Estes Echo


Since the Second World War, the United States has been the most militarily powerful and influential nation in the world. Understandably we take pride in our country, in its history of political freedoms, in its place among nations. Sometimes this pride becomes problematic. Our pride in country, our nationalism, can supplant our love of God. We become American Christians rather than Christian Americans.

This problem of misplaced allegiance and identity is evident in times of crisis and during presidential elections. In our nation, with its republican form of government, elections have always been important, and in recent years, presidential elections have especially loomed large in their cultural significance. Every four years, one can do a survey of comments on social media and see many Christians express fear over the outcome of the presidential election. We pray for a Godly leader, one who will lead the United States in a Godly direction, then grow afraid when a person whose agenda we oppose is elected. To counteract these fears over presidential election outcomes, we need to think bigger. Our God is awesome. He’s sovereign over this world. He’s bigger than any president or presidential candidate.

We can learn something about proper attitudes toward nations and leaders from the Scriptures. The prophet Habbakuk learned that God uses ungodly people to achieve His purposes. Daniel served two different empires, the Babylonian and later the Persian. Neither empire was Godly, nor were its rulers. We learn from the book of Daniel that all rulers are ultimately subject to God. Daniel knew this truth, and practiced it when he prayed to Yahweh despite the edict of the ruler Darius. It didn’t matter if an ungodly king passed a law against the exercise of Daniel’s faith. He still prayed and trusted God to take care of the details. And God took care of the details: He saved Daniel from destruction. That was miraculous. What wasn’t miraculous was how God providentially used the Persians and their policy of tolerance toward subject peoples to get the exiled Jews returned to Jerusalem to rebuild the temple.
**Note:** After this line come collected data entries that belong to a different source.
{"formula": "BaSc2Si3O10", "sg": "P21/m", "xc": "r²SCAN", "r.m.s. amplitude of vibration of barium parallel to the a axis at 298 K [Å]": 0.086, "root-mean-square displacement of barium atoms along b at 298 K [Å]": 0.089, "rms displacement of Ba along c at 298 K [Å]": 0.075, "r.m.s. amplitude of vibration of scandium parallel to the a axis at 298 K [Å]": 0.070, "root-mean-square displacement of scandium atoms along b at 298 K [Å]": 0.068, "rms displacement of Sc along c at 298 K [Å]": 0.065}
{"formula": "double perovskite Sr2DySbO6", "xc": "r²SCAN", "r.m.s. amplitude of vibration of antimony parallel to the a axis at 298 K [Å]": 0.052, "root-mean-square displacement of antimony atoms along b at 298 K [Å]": 0.052, "rms displacement of Sb along c at 298 K [Å]": 0.051, "r.m.s. amplitude of vibration of oxygen parallel to the a axis at 298 K [Å]": 0.087, "root-mean-square displacement of oxygen atoms along b at 298 K [Å]": 0.091, "rms displacement of O along c at 298 K [Å]": 0.089}
{"formula": "Ag2CdSnTe3S", "sg": "Cm", "xc": "r2SCAN+rVV10", "r.m.s. amplitude of vibration of tin parallel to the a axis at 298 K [Å]": 0.129, "root-mean-square displacement of tin atoms along b at 298 K [Å]": 0.122, "rms displacement of Sn along c at 298 K [Å]": 0.129, "r.m.s. amplitude of vibration of tellurium parallel to the a axis at 298 K [Å]": 0.164, "root-mean-square displacement of tellurium atoms along b at 298 K [Å]": 0.141, "rms displacement of Te along c at 298 K [Å]": 0.152}
{"formula": "CaFeSn2O6", "sg": "P42/nmc", "xc": "r2SCAN+U", "rms displacement of Ca along c at 298 K [Å]": 0.068, "root mean square atomic displacement (Ca, ⊥ c, 298 K) [Å]": 0.104, "rms displacement of Fe along c at 298 K [Å]": 0.086, "root mean square atomic displacement (Fe, ⊥ c, 298 K) [Å]": 0.077, "rms displacement of Sn along c at 298 K [Å]": 0.056, "root mean square atomic displacement (Sn, ⊥ c, 298 K) [Å]": 0.055}
{"formula": "MgCdSn2As4", "sg": "I-4", "xc": "r2SCAN+rVV10", "rms displacement of Mg along c at 298 K [Å]": 0.128, "root mean square atomic displacement (Mg, ⊥ c, 298 K) [Å]": 0.124, "rms displacement of Cd along c at 298 K [Å]": 0.137, "root mean square atomic displacement (Cd, ⊥ c, 298 K) [Å]": 0.131, "rms displacement of Sn along c at 298 K [Å]": 0.103, "root mean square atomic displacement (Sn, ⊥ c, 298 K) [Å]": 0.108}
{"formula": "inverse spinel copper cobaltite", "sg": "Imma", "xc": "r2SCAN+U", "r.m.s. amplitude of vibration of oxygen parallel to the a axis at 298 K [Å]": 0.066, "root-mean-square displacement of oxygen atoms along b at 298 K [Å]": 0.068, "rms displacement of O along c at 298 K [Å]": 0.067}
{"formula": "Lu2Ti2O7", "sg": "C2/m", "xc": "r²SCAN", "r.m.s. amplitude of vibration of lutetium parallel to the a axis at 298 K [Å]": 0.070, "root-mean-square displacement of lutetium atoms along b at 298 K [Å]": 0.077, "rms displacement of Lu along c at 298 K [Å]": 0.079, "r.m.s. amplitude of vibration of titanium parallel to the a axis at 298 K [Å]": 0.081, "root-mean-square displacement of titanium atoms along b at 298 K [Å]": 0.082, "rms displacement of Ti along c at 298 K [Å]": 0.072}
{"formula": "copper selenate", "sg": "P21/m", "xc": "r²SCAN", "r.m.s. amplitude of vibration of copper parallel to the a axis at 298 K [Å]": 0.082, "root-mean-square displacement of copper atoms along b at 298 K [Å]": 0.090, "rms displacement of Cu along c at 298 K [Å]": 0.104, "r.m.s. amplitude of vibration of selenium parallel to the a axis at 298 K [Å]": 0.071, "root-mean-square displacement of selenium atoms along b at 298 K [Å]": 0.086, "rms displacement of Se along c at 298 K [Å]": 0.081}
{"formula": "NiInF6", "sg": "P-1", "xc": "r2SCAN+U", "r.m.s. amplitude of vibration of fluorine parallel to the a axis at 298 K [Å]": 0.111, "root-mean-square displacement of fluorine atoms along b at 298 K [Å]": 0.114, "rms displacement of F along c at 298 K [Å]": 0.115}
{"formula": "BiPtAlO6", "sg": "P-31c", "xc": "r²SCAN", "rms displacement of Bi along c at 298 K [Å]": 0.051, "root mean square atomic displacement (Bi, ⊥ c, 298 K) [Å]": 0.053, "rms displacement of Pt along c at 298 K [Å]": 0.052, "root mean square atomic displacement (Pt, ⊥ c, 298 K) [Å]": 0.045, "rms displacement of Al along c at 298 K [Å]": 0.068, "root mean square atomic displacement (Al, ⊥ c, 298 K) [Å]": 0.057}
{"formula": "RaPH", "sg": "R3m", "xc": "r2SCAN+rVV10", "rms displacement of Ra along c at 298 K [Å]": 0.119, "root mean square atomic displacement (Ra, ⊥ c, 298 K) [Å]": 0.117, "rms displacement of P along c at 298 K [Å]": 0.124, "root mean square atomic displacement (P, ⊥ c, 298 K) [Å]": 0.125, "rms displacement of H along c at 298 K [Å]": 0.150, "root mean square atomic displacement (H, ⊥ c, 298 K) [Å]": 0.226}
{"formula": "α-zirconium", "xc": "r²SCAN", "rms displacement of Zr along c at 298 K [Å]": 0.084, "root mean square atomic displacement (Zr, ⊥ c, 298 K) [Å]": 0.089}
{"formula": "Na2Gd2MgSi4O12F2", "sg": "P21/c", "xc": "r²SCAN", "r.m.s. amplitude of vibration of magnesium parallel to the a axis at 298 K [Å]": 0.073, "root-mean-square displacement of magnesium atoms along b at 298 K [Å]": 0.072, "rms displacement of Mg along c at 298 K [Å]": 0.084, "r.m.s. amplitude of vibration of silicon parallel to the a axis at 298 K [Å]": 0.069, "root-mean-square displacement of silicon atoms along b at 298 K [Å]": 0.068, "rms displacement of Si along c at 298 K [Å]": 0.063}
{"formula": "CaMg2P2", "sg": "P-3m1", "xc": "r²SCAN", "rms displacement of Ca along c at 298 K [Å]": 0.091, "root mean square atomic displacement (Ca, ⊥ c, 298 K) [Å]": 0.095, "rms displacement of Mg along c at 298 K [Å]": 0.092, "root mean square atomic displacement (Mg, ⊥ c, 298 K) [Å]": 0.090, "rms displacement of P along c at 298 K [Å]": 0.084, "root mean square atomic displacement (P, ⊥ c, 298 K) [Å]": 0.081}
{"formula": "calcium borohydride diammoniate", "sg": "Pbcn", "xc": "r2SCAN+rVV10", "r.m.s. amplitude of vibration of nitrogen parallel to the a axis at 298 K [Å]": 0.166, "root-mean-square displacement of nitrogen atoms along b at 298 K [Å]": 0.176, "rms displacement of N along c at 298 K [Å]": 0.149, "r.m.s. amplitude of vibration of hydrogen parallel to the a axis at 298 K [Å]": 0.256, "root-mean-square displacement of hydrogen atoms along b at 298 K [Å]": 0.268, "rms displacement of H along c at 298 K [Å]": 0.247}
{"formula": "BaSr2MgSi2O8", "sg": "P-3m1", "xc": "r²SCAN", "rms displacement of Ba along c at 298 K [Å]": 0.066, "root mean square atomic displacement (Ba, ⊥ c, 298 K) [Å]": 0.106, "rms displacement of Sr along c at 298 K [Å]": 0.068, "root mean square atomic displacement (Sr, ⊥ c, 298 K) [Å]": 0.082, "rms displacement of Mg along c at 298 K [Å]": 0.072, "root mean square atomic displacement (Mg, ⊥ c, 298 K) [Å]": 0.069}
Simulation summary

Q: What does r2SCAN+rVV10 give for a hexagonal WSe2(0001)/orthorhombic ScAlN2(010) [wurtzite (10-10)] junction, coincidence cell 2?
A: The work of separation is 0.679 J/m², the shortest distance across is 2.89 Å and the interface dipole is 0.483 eV.

Task: estimate the r2SCAN result for TaW4 [C2/m, No. 12].
Answer: net moment 0.00 μB/atom

Q: What does an optimally tuned hybrid (PBE-based, with a spin-orbit correction) give for rutile GeO2?
A: The theoretical excess of the least direct gap over the band gap, by the optimally tuned hybrid is 0.00 eV.

Task: estimate the r2SCAN+rVV10 result for a cubic NaCl(100)/cubic LaN(100) junction.
Answer: work of separation 0.732 J/m², shortest distance across 2.87 Å and interface dipole 0.496 eV

Task: estimate the r2SCAN+rVV10 with HSE06 band edges result for trigonal CaSb2O6(10-12)/tetragonal ZnGa2S4(100), coincidence cell 2.
Answer: valence offset (film less substrate) -1.35 eV and conduction offset (film less substrate) -0.118 eV

Task: estimate the r2SCAN+rVV10 result for Pnma NaMgF3(010) on P42/nmc HfO2(100).
Answer: work of separation 1.29 J/m², shortest distance across 2.06 Å and interface dipole 0.00538 eV

Q: What does DD-r2SCANH with spin-orbit coupling give for YBiHf2O8 [P2, No. 3]?
A: The excess of the least direct gap over the band gap by DD-r2SCANH is 0.00 eV.

Task: estimate the r2SCAN result for VW4B3 [P4/mbm, No. 127].
Answer: density 14.94 g/cm³, energy above competing phases 16 meV/atom, cohesive energy 7.34 eV/atom and states at Fermi level 0.42 per eV per atom

Task: estimate the r2SCAN result for ZnGa2GeP4(121) surface [I-4, No. 82].
Answer: surface energy 0.94 J/m2

Q: What does r2SCAN+rVV10 give for Sr-ended orthorhombic perovskite-type SrZrO3(101) covered by TiN(001)?
A: The spacing is 2.29 Å.

Task: estimate the HSE06 with spin–orbit coupling result for InAs/In0.3125Ga0.6875As0.75Sb0.25 on InP(001).
Answer: electron barrier from the first layer into the second 0.301 eV, hole barrier from the first layer into the second -0.125 eV, theoretical first layer's gap 0.319 eV and theoretical second layer's gap 0.495 eV

Task: estimate the r2SCAN+rVV10 result for Al2O3(01−12) (corundum type) covered by Rh(001) (remark: this method failed a lab check: a work of adhesion's change between two substrates).
Answer: work of separation 1.81 J/m², work of adhesion (at most twice the metal's surface energy) 1.81 J/m² and contact angle 114 degrees

Task: estimate the r2SCAN+rVV10 with HSE06 band edges result for the fcc Pt(100)/tetragonal PbClF(001) contact, coincidence cell 2 (remark: this method failed a lab check: a barrier's change between two metals on one substrate).
Answer: electron barrier 1.59 eV and hole barrier 2.70 eV

Q: What does r2SCAN+rVV10 give for Ti-ended 211 MAX-type Ti2AlN(0001) covered by Cr(110)?
A: The work of separation is 4.69 J/m², the work of adhesion (at most twice the metal's surface energy) is 4.69 J/m², the contact angle is 60.2 degrees and the spacing is 2.37 Å.

Q: What does r2SCAN+rVV10 give for TeO3 [P-31c, No. 163]?
A: The shear modulus is 119 GPa and the Young's modulus is 281 GPa.

Q: What does r2SCAN+rVV10 with HSE06 band edges give for P63/mmc BN(0001) on Fm-3m GeTe(100)?
A: The valence offset (film less substrate) is -2.46 eV and the conduction offset (film less substrate) is 2.78 eV.

Q: What does r2SCAN+rVV10 give for 1L-BiBrTe/1L-HfNBr?
A: The binding energy is 12.2 meV/Å², the spacing is 3.68 Å and the interface dipole is 0.0627 eV.

Q: What does r2SCAN+rVV10 give for a hexagonal Co(0001)/cubic NiMnSb(111) junction?
A: The work of separation is 3.51 J/m², the shortest distance across is 2.45 Å and the contact potential is 1.40 eV.

Q: What does r2SCAN+rVV10 give for a tetragonal CuAlSe2(110)/cubic CdTe(100) junction, coincidence cell 2?
A: The work of separation is 0.312 J/m², the shortest distance across is 2.67 Å and the interface dipole is 0.364 eV.

Q: What does r2SCAN+rVV10 give for an α-MoB(001)/tetragonal SnF4(001) junction, coincidence cell 2 (remark: this method failed a lab check: work of separation)?
A: The work of separation is 0.451 J/m².

Q: What does r2SCAN+rVV10 with HSE06 band edges give for C2/m Gd3BiO3(100) on Fm-3m PbTe(110) (remark: 4f levels left out)?
A: The valence offset (film less substrate) is 1.41 eV and the conduction offset (film less substrate) is 1.65 eV.

Task: estimate the r2SCAN result for Sc6Al2O [Fm-3m, No. 225].
Answer: volume 19.1 Å³/atom

Task: estimate the HSE06 with spin–orbit coupling result for GaAs0.5625Sb0.4375/AlP on GaAs(110).
Answer: electron barrier from the first layer into the second -0.255 eV, hole barrier from the first layer into the second 1.55 eV, theoretical first layer's gap 0.752 eV and theoretical second layer's gap 2.05 eV

Q: What does r2SCAN give for TaW2B6 [R-3m]?
A: The shear modulus is 220 GPa and the Young's modulus is 540 GPa.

Paul, a Roman citizen, spread the gospel throughout the Mediterranean basin. The Roman peace that allowed him to travel freely was the same rule of law that executed his Lord. That same rule of law protected Paul’s life and allowed him to carry his message to Rome itself. In the case of these two empires, the Persian and the Roman, separated by a span of over six hundred years, the ruling authorities were instruments of God’s providence, unintentionally fulfilling His will. We can pray that God use our leaders today in the same way. They can unintentionally be instruments of God’s providence. He ultimately is in control. He reigns in our lives regardless of who governs our country. And whether they know it or not, our presidents are subject to God’s will and His redemptive plan.

Regardless of the outcome of this year’s presidential election, our citizenship will still be in the Lord’s Kingdom. We walk by faith, trusting and obeying God. We know that Jesus holds our souls in his hands. Love, Joy, and Peace fill our lives. In this tumultuous political season, we have a great opportunity, to be faithful witnesses and show our fellow Americans the love of God, the grace of Jesus, and the fellowship of the Holy Spirit.